Mozilla's initiatives for non-creepy deep learning
He defined machine learning as the process of making decisions and/or predictions by modeling from input data. Systems using these techniques can perform all kinds of tasks, including language detection and (bad) poetry generation. The classic machine-learning task is spam filtering, based on the idea that certain words tend to appear more often in spam and can be used to detect unwanted email. With more modern neural networks, though, there is no need to do that sort of feature engineering; the net itself can figure out what the interesting features are. It is, he said, "pretty magical".
Moffitt gave a quick overview of some of the structures used for
contemporary deep learning, including neural networks, convolutional
networks, and recurrent networks. The last of those are useful for speech
recognition and synthesis tasks; they are used a lot at Mozilla. See the
video (linked at the bottom) for more details about how these different
types of networks perform their magic. Regardless of the
architecture, the overall technique used to train these networks is the
same: present them with input data, then tweak the network's parameters to
bring the output closer to what is desired. Do that enough times with
enough data, and the network should get good at performing the intended
task.

**********

**Work to be completed:** Using the article on Mozilla's deep learning initiatives, explain in one or two sentences why more modern neural networks remove the need for the sort of feature engineering it mentions.

**********

At the r2SCAN level, an arsenic-on-oxygen substitution (As<sub>O</sub>) (next to 2 Ge and 1 Si) in ordered Ge<sub>0.5</sub>Si<sub>0.5</sub>O<sub>2</sub> (space group Cmmm, No. 65) (1 in 32) shows a substitutional energy of 10.26 eV.

According to PBEsol, a copper-on-gold substitution (Cu<sub>Au</sub>) (3-fold site) in Sr<sub>3</sub>Au<sub>4</sub>Al<sub>2</sub> (space group C2/m, No. 12) (1 in 12) has a substitutional energy of 1.30 eV.

At the r2SCAN+SOC level, a niobium-on-silicon substitution (Nb<sub>Si</sub>) in ThSi2-type yttrium disilicide (space group I4<sub>1</sub>/amd, No. 141) (1 in 20) (remark: doubtful: it includes the strain energy of another functional's geometry) shows a substitutional energy of 0.72 eV.

At the HSE06 level, a zinc-on-mercury substitution (Zn<sub>Hg</sub>) in wurtz-stannite Cu<sub>2</sub>HgSiS<sub>4</sub> (1 in 4) (remark: doubtful: it includes the strain energy of another functional's geometry) shows a substitutional energy of -1.34 eV.

At the MACE-MPA-0 (machine-learned potential) level, Ni substituting for Sn in α-Sn (space group Fd-3m) (1 in 32) shows a substitutional energy of 0.37 eV.

At the MS-B86bl level, an arsenic-on-tellurium substitution (As<sub>Te</sub>) (next to 3 Mg and 1 Zn) in MgZn<sub>2</sub>SeTe<sub>2</sub> (space group P3m1, No. 156) (1 in 18) (remark: doubtful: it includes the strain energy of another functional's geometry) shows a substitutional energy of 1.60 eV.

At the HSE06 level, a nickel-on-iron substitution (Ni<sub>Fe</sub>) in iron dinitride (space group Pnnm, No. 58) (1 in 8) shows a substitutional energy of -0.57 eV.

According to PET-MAD-S 1.6 (machine-learned potential), As substituting for Te (site 2 of 3) in SnSiTe3 (space group P-1) (1 in 18) has a substitutional energy of 1.06 eV.

At the GAM level, Ti substituting for In in In2S3 (space group R-3c) (1 in 16) (remark: doubtful: it includes the strain energy of another functional's geometry) shows a substitutional energy of -0.87 eV.

According to vdW-DF3-opt2, a gallium-on-beryllium substitution (Ga<sub>Be</sub>) in BeHgS<sub>2</sub> (space group P-4m2, No. 115) (1 in 8) (remark: doubtful: it includes the strain energy of another functional's geometry) has a substitutional energy of 1.58 eV.

At the SCAN+rVV10 level, a hydrogen-on-oxygen substitution (H<sub>O</sub>) in strontium indate (space group Fd-3m, No. 227) (1 in 16) (remark: doubtful: it includes the strain energy of another functional's geometry) shows a substitutional energy of 4.94 eV.

According to PBEsol, a chlorine-on-selenium substitution (Cl<sub>Se</sub>) in Ga<sub>2</sub>Se<sub>2</sub>Te (space group I4<sub>1</sub>md, No. 109) (1 in 12) has a substitutional energy of 0.63 eV.

According to MACE-MPA-0 (machine-learned potential), a lithium-on-vanadium substitution (Li<sub>V</sub>) (12-fold site) in V<sub>5</sub>Se<sub>4</sub> (space group I4/m, No. 87) (1 in 15) has a substitutional energy of 0.82 eV.

According to r2SCAN-L, an aluminum-on-iron substitution (Al<sub>Fe</sub>) in V<sub>6</sub>FeIr (space group Pm-3, No. 200) (1 in 4) (remark: doubtful: it includes the strain energy of another functional's geometry) has a substitutional energy of -0.29 eV.

According to r2SCAN, a rhenium-on-germanium substitution (Re<sub>Ge</sub>) in Hf<sub>3</sub>Ge<sub>2</sub> (space group P4/mbm, No. 127) (1 in 12) has a substitutional energy of 2.29 eV.

According to r2SCAN+D3(BJ), Te substituting for I (next to 1 Bi, 4 I, 4 O and 4 Y) in a sheet of YBiO2I2 (1 in 8) has a substitutional energy of 2.39 eV.

At the r2SCAN+SOC level, a tungsten-on-niobium substitution (W<sub>Nb</sub>) (site 2 of 2) in Ti<sub>2</sub>Si<sub>3</sub>Nb<sub>2</sub>C<sub>7</sub> (space group Cm, No. 8) (1 in 6) (remark: doubtful: it includes the strain energy of another functional's geometry) shows a substitutional energy of 0.99 eV.

At the PBEsol level, Ga substituting for Co in C15 NbCo2 (space group Fd-3m) (1 in 16) shows a substitutional energy of -0.63 eV.

At the LDA level, a silver-on-magnesium substitution (Ag<sub>Mg</sub>) in Ca<sub>5</sub>Mg (space group P-6m2, No. 187) (1 in 4) (remark: doubtful: it includes the strain energy of another functional's geometry) shows a substitutional energy of -0.72 eV.

According to r2SCAN, a bismuth-on-tin substitution (Bi<sub>Sn</sub>) (site 1 of 2) in MgGeSn<sub>2</sub>O<sub>6</sub> (space group R3, No. 146) (1 in 8) has a substitutional energy of 1.42 eV.

According to PET-OMat-S (machine-learned potential), an arsenic-on-aluminum substitution (As<sub>Al</sub>) in aluminum diboride (space group P6/mmm, No. 191) (1 in 18) has a substitutional energy of 2.92 eV.

At the HSE06 level, a lutetium-on-yttrium substitution (Lu<sub>Y</sub>) in Y<sub>4</sub>ScSe<sub>4</sub> (space group I4/m, No. 87) (1 in 16) shows a substitutional energy of 0.42 eV.

According to PBEsol, a silicon-on-boron substitution (Si<sub>B</sub>) in LaBS<sub>3</sub> (space group C2/m, No. 12) (1 in 8) has a substitutional energy of 0.77 eV.

At the PBEsol level, Co substituting for Fe in RuFeIr6 (space group P4/mmm) (1 in 4) (remark: doubtful) shows a substitutional energy of 0.14 eV.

**********

**Response to the exercise:** With more modern neural networks, that sort of feature engineering is unnecessary because the net itself can figure out what the interesting features are.